IM Global's Stuart Ford had easily sold the film all over the world, as he had Peli's previous film, the hand-held micro-budget horror flick Paranormal Activity. And that film's surprise box office performance this September, building from just a few screens to 1000 in a matter of weeks, and grossing over $106 million domestically, would seem to make the filmmaker's follow-up picture a hot ticket. Why wasn't Paramount's Adam Goodman buying the movie, if he wanted to stay in business with the guy who had brought him such a profitable phenomenon?
Well, CAA, producer Jason Blum, Room 101, Ford, and financeers Incentive Filmed Entertainment and Aramid Entertainment Fund all thought they could make some significant change. And they were asking for too much money for the $5 million story about teens who find aliens in the Nevada desert. When Paramount finally stepped up to a slightly reduced minimum guarantee, the deal was made.
Paramount bought the movie for high-seven figures. And that, in today's marketplace, is news. These days, independently financed movies have to raise P & A along with their budgets, because most filmmakers now have to pay distributors to service their releases for them. The old days of selling a movie to domestic distributor are long gone. It's rare now.
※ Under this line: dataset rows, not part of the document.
# Surrogate-model predictions for possibly hypothetical materials

As1 Ba2 Fe1 O6 (C2/m) was studied in ML-r2SCAN+U, where its VB1–VB2 splitting in the spin channel of the VBM equals 0.07 eV. Within ML-r2SCAN shifted to the HSE06 gap + SOC, francium cesium fluoride (Fr$_3$CsF$_4$) (Cmmm) is found to have a direct absorption edge (α = 10 μm⁻¹) of 7.4 eV. Within ML-r2SCAN+rVV10, rubidium lithium europium chloride (Rb$_2$LiEuCl$_6$) (Fm$\bar{3}$m) is found to have a VB1–VB2 splitting in the spin channel of the VBM of 0.01 eV. The (130) facet of rubidium silver zirconium sulfide (RbAgZrS$_3$) (Cmcm) (from the bulk band edges) was studied in ML-HSE06, where its CBM depth below vacuum equals 3.1 eV. In$_6$S$_7$(001) [P2$_1$/m] with a MgO(100) [Fm$\bar{3}$m] overlayer was studied in ML-r2SCAN+rVV10, where its shortest nearest-neighbor distance across the interface equals 2.7 Å. MgGaSe (C2) was studied in ML-r²SCAN, where its r2SCAN band gap without spin-orbit coupling equals 0.7 eV. HfZrRhZn (P4mm) was studied in ML-r²SCAN, where its σ$_{abs}$/V for a small spherical nanoparticle in water at λ = 400–700 nm equals 17 μm²/μm³. Within ML-r²SCAN, Cr4GaSi (P4/mcc) is found to have an optical dielectric constant (imaginary part, 633 nm) of 23. Within ML-r²SCAN, Sr6FeAs5 (P63/mcm) is found to have an E(next same-spin CB) − E(lowest CB) of 0.0 eV. Within ML-HSE06, C10H18P2Sn (C2/c) is found to have a bandgap calculated with spin–orbit coupling (SOC) of 3.1 eV. The neutral $\mathrm{v_{N}}$ defect in nickel zirconium nitride (NiZrN$_2$) (I4/mcm) was studied in ML-r²SCAN, where its change in net magnetic moment per vacancy equals 0.01 Bohr magnetons. intermetallic LaPdPtGa (P$\bar{3}$m1) was studied in ML-r²SCAN, where its σ$_{abs}$/V for a small spherical nanoparticle in water at λ = 700–1350 nm equals 6.2 μm²/μm³. Within ML-r2SCAN+rVV10, Li8TiRu3Br6Cl18 (P-31m) is found to have an electron effective mass in the ab plane of 13 m_e. CrMnRh4Zn2 (P4/mmm) was studied in ML-r²SCAN, where its magnetic moment equals 0.00 μ_B/atom. intermetallic BaRhIn$_2$ (Cmcm) was studied in ML-r²SCAN, where its transverse elastic wave velocity v$_t$ equals 1.8 km s⁻¹. Ti5MnAl2 (I4/mmm) was studied in ML-r²SCAN, where its ρ × λ (best axis) equals 17 ×10⁻¹⁶ Ω m².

monoclinic F2 Na1 O4 S1 V1 [P21/c, monoclinic] was studied in ML-r2SCAN+U and HSE06, where its static dielectric constant equals 6.7.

# Surrogate-model predictions for real and hypothetical materials

crystal; space group; theory; remark; result
interface of Ga0.4375In0.5625As with GaAs, (001) orientation, at the in-plane lattice constant of In0.625Al0.375As; -; ML-HSE06 + SOC; this method failed a lab check; hole barrier from the first layer into the second -0.18 eV
a-Ge–As–Se (39 at.% Ge, 28 at.% As and 33 at.% Se); -; ML-r²SCAN+rVV10; a learned potential made the glass; density 4.80 g/cm³
ScSb24As7S48; Cm; ML-r²SCAN and HSE06; -; static permittivity 42.8
α-FeSi2 on top of Ga2AsSb(001); -; ML-DFT-r2SCAN; -; interface energy 1.73 J/m²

Predictions of a model fitted to DFT for real and hypothetical materials.

Task: estimate the ML-r²SCAN+rVV10 with HSE06 band edges result for single-layer MoS2 contacted by IrTe2 (remark: this method failed a lab check).
Answer: electron Schottky barrier 0.79 eV

Task: estimate the ML-r2SCAN meta-GGA result for an Os3Ta gate on a-HfO2 (remark: a learned potential made the glass; this method failed a lab check).
Answer: effective metal work function 4.16 eV

Q: What does ML-r2SCAN meta-GGA give for NaPr2(SO4)2F3 in C2/c?
A: The hole mass is 9.2 m_e.

Task: estimate the ML-r2SCAN meta-GGA result for the (010) surface of Ca16WSi7O32 in P1.
Answer: surface energy 0.92 J m-2

Q: What does ML-HSE06 + spin-orbit coupling give for the InGaAs (In fraction 0.4375)/AlAsP (P fraction 0.1875) heterojunction grown on GaAs(001) (remark: this method failed a lab check)?
A: The valence-band edge of In0.4375Ga0.5625As above that of AlAs0.8125P0.1875 is 0.81 eV.

Task: estimate the ML-r²SCAN+rVV10 result for Cs2CdO2 in I4/mmm, no. 139.
Answer: hole mass 2.96 m_e

Q: What does ML-HSE06 hybrid DFT give for BiIn2SbO8 in Cmmm, no. 65?
A: The high-frequency dielectric constant is 4.53.

Task: estimate the ML-r2SCAN meta-GGA result for BaNi2Ge2 in I4/mmm, no. 139 (remark: without LO-TO splitting).
Answer: highest optical phonon frequency at Γ 248 cm^-1

Task: estimate the ML-r²SCAN with HSE06 band edges result for the CoSi2–β-Ga2O3 (-201) interface (remark: this method failed a lab check).
Answer: electron Schottky barrier -0.11 eV

Q: What does ML-r2SCAN meta-GGA give for Ca2Mg4Ga3 in P321, no. 150?
A: The estimated bandgap energy is 0.00 eV.

Task: estimate the ML-r2SCAN meta-GGA result for Na2CdSiS4(010) surface in Pc, no. 7.
Answer: ionisation energy 5.80 eV

Task: estimate the ML-r²SCAN+rVV10 result for ZnO–SnO2–Al2O3 glass (48 mol% ZnO, 40.2 mol% SnO2, 11.7 mol% Al2O3) (remark: a learned potential made the glass).
Answer: Young's modulus E 120 GPa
Estimates, from a fitted model

Columns: ML-estimated energy gap [electron-volts]; ML-estimated Young's modulus E [GPa]
Hf0.99CsAgZr0.01Se3, 1.33, 44
Cu2Fe2Sr3S2O5, 1.19, 120
Ba4Sb3Se7.9S0.1Cl, 1.49, 43
Sm3BS0.75Te2.25O3, 1.80, 64
CaNaB5O9, 5.41, 76
EuNb0.9Bi0.1O4 (C2/c), 4.31, 160
Ca3SbP, 1.34, 73
ZnH4C4Se4B6, 2.53, 48
Cl5Sn3F, 3.95, 23
FeW3ZnS8 (P6_3mc), 1.02, 110
Er2Rb3I9, 3.55, 17
K2SiTeO6, 4.30, 110
ErBi2Br0.03I0.97O4, 2.13, 90
AgO0.03F0.97, 2.80, 33
Co0.98Ni0.02Sb2O6, 1.92, 230
YNiAs0.01Sb0.99, 0.16, 140
Zn0.98Al0.01Ge0.02Se0.99, 2.60, 74
Bi11As3O24, 3.04, 80
Fe3HPt2O6, 1.13, 180
N3W, 1.67, 160
CsSnAuS3, 2.44, 21
Sr2Cr1.5Re0.5O6, 1.11, 210
SrCa3GeSi (Pmc21), 1.13, 57
Al0.58Ga0.7As0.3P0.42, 1.35, 100
Ge0.8Sn0.2O2, 4.28, 310
Mg3Cs2Se4 (C2/c), 3.59, 32
SbRuS, 0.95, 220
Li4.65Cr0.35TeO6, 2.91, 140
Sn2MnLa6S14, 1.92, 71
YBr2.7Cl0.3, 5.11, 22
BaP15, 1.39, 45
Ag2BaSn0.28Ge0.72Se4, 1.53, 39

# Learned estimates of DFT results for materials that may not exist

1. radium fluoride (space group Pbca, no. 61): ML-r2SCAN cohesion energy 5.1 eV/atom
2. Cu<sub>6</sub>Ga<sub>5</sub> (space group Cm, no. 8): ML-r2SCAN cohesion energy 3.4 eV/atom
3. Ti<sub>11</sub>Ni<sub>2</sub>Sb<sub>2</sub>Pd (space group P-62m, no. 189): ML-r2SCAN cohesion energy 4.7 eV/atom
4. PtAg<sub>6</sub>Au (space group P4/mmm, no. 123): ML-r2SCAN cohesion energy 3.4 eV/atom
5. Ag<sub>5</sub>RuO<sub>4</sub> (space group C2/m, no. 12): ML-r2SCAN cohesion energy 3.7 eV/atom
6. SnB<sub>6</sub>CP<sub>6</sub> (space group R3m, no. 160): ML-r²SCAN+rVV10 cohesion energy 5.3 eV/atom
7. AgScPd2 (space group P4/mmm): ML-r2SCAN cohesion energy 4.4 eV/atom
8. SrMgAl<sub>4</sub> (space group Immm, no. 71): ML-r2SCAN cohesion energy 3.1 eV/atom
9. Li<sub>3</sub>RbAg<sub>2</sub>Sb<sub>2</sub> (space group Pm, no. 6): ML-r²SCAN+rVV10 cohesion energy 2.7 eV/atom
10. CoSn<sub>3</sub> (space group P6<sub>3</sub>/mcm, no. 193): ML-r2SCAN cohesion energy 3.5 eV/atom
11. Hf<sub>8</sub>RuIn<sub>2</sub> (space group C2/m, no. 12): ML-r2SCAN cohesion energy 5.8 eV/atom
12. YRe<sub>2</sub>SiC (space group I4/mmm, no. 139): ML-r2SCAN cohesion energy 6.8 eV/atom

BaCaZn4InGa (Pmma, no. 51)
functional: ML-r2SCAN
width of the hyperbolic region: 0.000 eV

Y5ScTi5InTe13 (Pmmm, no. 47)
functional: ML-r2SCAN+rVV10
width of the hyperbolic region: 0.000 eV

Ba2RuO4 (I4/mmm, no. 139)
functional: ML-r2SCAN
width of the hyperbolic region: 0.873 eV

SrSc (C2/m)
functional: ML-r2SCAN+rVV10
width of the hyperbolic region: 0.000 eV

Mg2Cu3Zn3 (Amm2, no. 38)
functional: ML-r2SCAN
width of the hyperbolic region: 0.000 eV

Hf6PdSi2 (P-62m, no. 189)
functional: ML-r2SCAN
width of the hyperbolic region: 0.000 eV

SrYTaAl13 (P4/mmm, no. 123)
functional: ML-r2SCAN
width of the hyperbolic region: 0.000 eV

Zr3NiIr2SiAl2 (Amm2)
functional: ML-r2SCAN
width of the hyperbolic region: 0.206 eV

EuCu2Ge2 (I4/mmm)
functional: ML-r2SCAN
width of the hyperbolic region: 0.000 eV

MgZr4 (C2/m, no. 12)
functional: ML-r2SCAN+rVV10
width of the hyperbolic region: 0.000 eV

Ca2Rh5SiSe2 (P4/mbm, no. 127)
functional: ML-r2SCAN
width of the hyperbolic region: 0.000 eV

Sc6CuSe5 (C2/m)
functional: ML-r2SCAN+rVV10
width of the hyperbolic region: 0.000 eV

ML-r2SCAN+rVV10 gives MgCd2Br6 [C2/m] an electron effective mass for density of states calculations of 0.34 m_e.
ML-r2SCAN+rVV10 gives tetragonal BaSr$_{3}$Cl$_{8}$ [#139] an electron effective mass for density of states calculations of 1.07 m_e.
ML-r2SCAN+rVV10 gives tetragonal Cs$_{2}$TiBr$_{5}$Cl [#107] an electron effective mass for density of states calculations of 4.8 m_e.
ML-DFT (r2SCAN) gives KGe2O3N [I-4] an electron effective mass for density of states calculations of 0.39 m_e.
ML-DFT (r2SCAN) gives triclinic Ba$_{3}$TcAg$_{4}$F$_{14}$ [#1] an electron effective mass for density of states calculations of 2.40 m_e.
ML-r2SCAN+U predicts that tetragonal AlTi$_{15}$O$_{32}$ [#119] has an electron effective mass for density of states calculations of 3.9 m_e.
ML-r2SCAN+rVV10 gives rhombohedral Mg$_{5}$CuBr$_{3}$Cl$_{9}$ [#160] an electron effective mass for density of states calculations of 5.9 m_e.
ML-r2SCAN+U gives orthorhombic KSb$_{3}$VCl$_{11}$ [#62] an electron effective mass for density of states calculations of 6.6 m_e.
ML-r2SCAN+U predicts that trigonal Na$_{3}$Mo(VO$_{4}$)$_{2}$ [#164] has an electron effective mass for density of states calculations of 5.0 m_e.
ML-DFT (r2SCAN) gives monoclinic BeAsSe [#14] an electron effective mass for density of states calculations of 1.16 m_e.
ML-DFT (r2SCAN) gives triclinic CsRb$_{2}$Ce$_{2}$Tl$_{2}$F$_{14}$ [#2] an electron effective mass for density of states calculations of 25.4 m_e.
ML-DFT (r2SCAN) gives Rb2Al2S3F2 [P1] an electron effective mass for density of states calculations of 0.44 m_e.
ML-r2SCAN+rVV10 predicts that C13H9ClAl2O2S [P-1] has an electron effective mass for density of states calculations of 7.0 m_e.
ML-DFT (r2SCAN) predicts that tetragonal RbLiSeO$_{4}$ [#82] has an electron effective mass for density of states calculations of 0.60 m_e.
ML-r2SCAN+U predicts that tetragonal Mg$_{4}$BiO$_{5}$ [#87] has an electron effective mass for density of states calculations of 1.17 m_e.
ML-DFT (r2SCAN) gives orthorhombic YSb$_{3}$O$_{9}$ [#63] an electron effective mass for density of states calculations of 0.37 m_e.
ML-r2SCAN+rVV10 predicts that tetragonal Rb$_{2}$TeI$_{2}$Br$_{4}$ [#87] has an electron effective mass for density of states calculations of 1.03 m_e.
ML-r2SCAN+rVV10 predicts that monoclinic CH$_{8}$BLiN$_{2}$O [#15] has an electron effective mass for density of states calculations of 2.14 m_e.
ML-r2SCAN+rVV10 predicts that Cs3La2AcSe6 [C2/m] has an electron effective mass for density of states calculations of 1.20 m_e.
ML-r2SCAN+rVV10 gives orthorhombic KH$_{2}$SI [#51] an electron effective mass for density of states calculations of 0.43 m_e.
ML-r2SCAN+rVV10 gives monoclinic C$_{5}$Cs$_{5}$AgO$_{4}$ [#15] an electron effective mass for density of states calculations of 1.82 m_e.
ML-r2SCAN+rVV10 gives Cs2SeBr6 [P4/mnc] an electron effective mass for density of states calculations of 1.10 m_e.
ML-r2SCAN+rVV10 gives triclinic AtH$_{12}$C$_{11}$SO$_{2}$ [#2] an electron effective mass for density of states calculations of 5.8 m_e.
ML-r2SCAN+rVV10 gives monoclinic C$_{18}$F$_{24}$Br$_{4}$I$_{2}$Se$_{8}$ [#12] an electron effective mass for density of states calculations of 4.4 m_e.
ML-DFT (r2SCAN) predicts that K3WH8 [I-42m] has an electron effective mass for density of states calculations of 3.0 m_e.
ML-DFT (r2SCAN) predicts that Rb3MoN3 [Cmcm] has an electron effective mass for density of states calculations of 0.95 m_e.
ML-r2SCAN+rVV10 gives orthorhombic HfBrI$_{3}$ [#63] an electron effective mass for density of states calculations of 2.8 m_e.
ML-r2SCAN+rVV10 gives Sr(ClO2)2 [Ccce] an electron effective mass for density of states calculations of 1.16 m_e.
ML-DFT (r2SCAN) gives tetragonal MgRu$_{2}$O$_{6}$ [#136] an electron effective mass for density of states calculations of 2.44 m_e.
ML-DFT (r2SCAN) predicts that hexagonal Nb$_{2}$In$_{3}$Ga$_{3}$O$_{14}$ [#194] has an electron effective mass for density of states calculations of 0.42 m_e.
ML-DFT (r2SCAN) predicts that orthorhombic Cs$_{15}$Ir$_{2}$Ru$_{3}$F$_{35}$ [#73] has an electron effective mass for density of states calculations of 19.0 m_e.
ML-r2SCAN+rVV10 gives Ga12H14Br2CuN2 [P21/c] an electron effective mass for density of states calculations of 2.58 m_e.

The film wrapped three weeks ago. And Paramount has it set for 2010 release. "Now we're beginning to be in profit," said Blum. Will Paramount repeat its innovative grassroots marketing strategy? "I believe there is something to the idea of doing less with more," said Blum, "and getting a studio machine behind small films of any genre. But the movies have to be standouts. There has to be potential for broad appeal, and most movies like that are genre movies. There is no expectation that they will try and repeat what they did before. The studio has shown they can get behind big movies and little movies. But for this film the release strategy has to be different. Oren Peli isn't an unknown anymore."